Facts and Figures: Charter Schools
In this March 2005 book, authors Martin Carnoy, Rebecca Jacobsen, Lawrence Mishel, and Richard Rothstein examine the research evidence on the performance of charter schools and how they compare to regular public schools, in thirteen states. Following are key findings:
On average, charter students are not more disadvantaged than students in regular public schools. Yet, charter student achievement is not any higher.
- Regular public schools have a greater share of low-income black, white, and Hispanic students than charter schools. This suggests that comparison of test scores between charter and public schools – if controlled only for race and ethnicity, but not income level - is biased in favor of charters, because they have a more advantaged population among each racial group.
- About 76% of black students in regular public schools are low-income, while only 68% of black students in charter schools are low-income. (This includes only students who took the fourth grade NAEP math exam and who reported on free and reduced-price lunch eligibility.)
- Hispanic students in charter schools are no more disadvantaged than Hispanic students in regular public schools, refuting the view of charter proponents that charters enroll the “disadvantaged of the disadvantaged.”
- In all 13 states studied, charter schools tended to have fewer minority or disadvantaged children than those in public schools, as seen in Colorado, for example. There, more than half of charter students are in schools with the smallest proportion of minority and lunch-eligible students. Only a third of public students attended such schools.

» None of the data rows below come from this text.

Computed values

[TM] SrPt3Cu2 (space group P6/mmm): V/N = 17.1 A^3/atom
[PET-OMAD-S (machine-learned potential)] BeHg2Cd2S5 (space group Imm2, no. 44) (remark: without LO-TO splitting): highest Γ-point phonon frequency = 498 cm⁻¹
[r²SCAN] Cd2HgS2Te (space group I-4m2): CBM effective mass = 0.07 m0
[HSE06] Li3PO4 (space group I-42m): lowest optical phonon frequency at Γ (imaginary shown as negative) = 251.7 cm⁻¹
[GGA-PBEsol] Zr4Cu3In (space group P4/mmm, no. 123) (remark: without LO-TO splitting): highest Γ-point phonon frequency = 220 cm⁻¹
[MACE-MPA-0 (machine-learned potential)] TiVMoCu (space group F-43m): lowest optical phonon frequency at Γ (imaginary shown as negative) = 159.7 cm⁻¹
[GW (G0W0 from r2SCAN)] SrC2 (space group P4_2/mnm, no. 136): theoretical E_gap = 4.20 eV
[SevenNet-0 (machine-learned potential)] Be2Zn3SSe4 (space group R3m, no. 160): B0 = 66 GPa
[PET-MAD-S 1.6 (machine-learned potential)] Mg2GaAsN4 (space group Pmn21): formation energy from the elements = -0.67 eV atom⁻¹
[HSE12s] Ag2CuAuGa8 (space group I4/mmm): density of states within about 0.4 eV of the Fermi energy = 0.270 states/eV per atom
[r²SCAN] MnNi2CuN (space group P4/mmm, no. 123) (remark: not the ground state): lowest optical phonon frequency at Γ (imaginary shown as negative) = 133.8 cm⁻¹
[r2SCAN0] Hf3N4 (space group C2/m, no. 12): theoretical lowest direct bandgap = 2.862 eV [expt.: Hf3N4 (cubic Th3P4 type, I-43d): band gap 1.8 eV (nearly direct; spectroscopy combined with theory, soft X-ray spectroscopy)]
[mBEEF] HgSc2Se4 (space group P-42m, no. 111): CBM effective mass = 0.26 m0
[r²SCAN] Mg2SeTe (space group P4/mmm, no. 123): energy per atom referenced to the R3m structure = 72.55 meV atom⁻¹
[SevenNet-0 (machine-learned potential)] Ba2V2Se2OF2 (space group I4/mmm, no. 139), [100] axis strained uniaxially by +0.75% (remark: not the ground state): lowest optical phonon frequency at Γ (imaginary shown as negative) = -191.6 cm⁻¹
[OFR2] ZrOSe (space group P4/nmm): theoretical lowest direct bandgap = 0.741 eV
[AM05] TiPtSi (space group P6_3mc, no. 186): density of states within about 0.2 eV of the Fermi energy = 0.336 states/eV per atom
[r²SCAN] epsilon1-Cu3Ge, +3% isotropic strain within the (010) plane: V/N = 12.7 A^3/atom
[PET-OMat-S (machine-learned potential)] Nb4InGeN2 (space group P-6m2, no. 187): Voigt–Reuss–Hill shear modulus = 71.90 GPa, Hill-averaged Young's modulus = 187.7 GPa, elastic stiffness coefficient c11 = 222.6 GPa, elastic stiffness coefficient c12 = 91.87 GPa, elastic stiffness coefficient c13 = 148.1 GPa, elastic stiffness coefficient c33 = 255.6 GPa
[HSE06] La2Cu (space group Pnnm, no. 58) (remark: doubtful: it relaxed to a cell whose proportions differ from the given one's by over 8%): theoretical E_gap = 0.00 eV
[LDA] TiPd5Sb (space group P4/mmm, no. 123): V/N = 16.0 A^3/atom
[SG4] α-VIr, [010] axis strained uniaxially by -1.2%: lowest optical phonon frequency at Γ (imaginary shown as negative) = 124.7 cm⁻¹
[GGA-PBEsol] MgZrZnSn (space group Pmmm, no. 47): bulk resistivity at room temperature = 11.0 μΩ·cm
[WC] WC-type ZrTe, [11-20] axis strained uniaxially by +1.5%: lowest optical phonon frequency at Γ (imaginary shown as negative) = 200.1 cm⁻¹
[QSGW] H (space group Pa-3), at 3 GPa: theoretical E_gap = 14.56 eV [expt.: H2 (solid, P63/mmc) at ambient pressure: band gap 15.0 eV (solid molecular hydrogen)]
[HSE06] HfTi2N2 (space group Immm), at 7.5 GPa: theoretical E_gap = 0.00 eV
[LDA] FeB-type LaSi: density of states within about 0.2 eV of the Fermi energy = 0.884 states/eV per atom
[PET-OMAD-S (machine-learned potential)] In3P2Sb (space group I-4m2, no. 119), under 1 GPa pressure: V/N = 27.7 A^3/atom
[r²SCAN] Mg3RhGa2 (space group Immm, no. 71), [100] axis strained uniaxially by -1%: longest Rh–neighbour distance in the first coordination sphere = 2.723 angstrom
[HSE06] CdCu (space group P4/mmm, no. 123): lowest optical phonon frequency at Γ (imaginary shown as negative) = 153.9 cm⁻¹
[GGA-PBEsol] Pd5PtCu2 (space group I4/mmm, no. 139): density of states within about 0.4 eV of the Fermi energy = 0.971 states/eV per atom, Voigt–Reuss–Hill shear modulus = 68.25 GPa, Hill-averaged Young's modulus = 184.4 GPa, highest zone-center phonon frequency of the computed cell = 266.0 cm⁻¹, mixing energy relative to Pd3Cu and Pt3Cu in the Pm-3m structure = -5.542 meV atom⁻¹, Poisson's ratio (Voigt–Reuss–Hill average) = 0.351
[HSE06] Ag2HgSiSeTe3 (space group Cm, no. 8): density ρ = 6.208 g/cm³, ⟨dNN⟩ = 2.529 angstrom, lattice parameter a = 8.905 angstrom, b lattice parameter = 8.768 angstrom, c = 7.583 angstrom, β (conventional cell) = 125.0 degrees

- In California charter schools, 38% of 6th-8th graders are socioeconomically disadvantaged; for all state schools, that figure is 51%.
- An analysis of California found that socioeconomically disadvantaged Asian-origin and Latino students in charter schools had composite test scores (literacy, mathematics, science and social studies) that were about 4-5% lower than their counterparts in public primary schools.
- A study of the 30 charter schools that had been formed in the District of Columbia by 1999-2000 shows that across schools categorized by the socio-economic level of students, charter schools had a much higher proportion of students than regular DC public schools scoring in the lowest category (below basic) on the SAT 9 exam in the spring of 2000.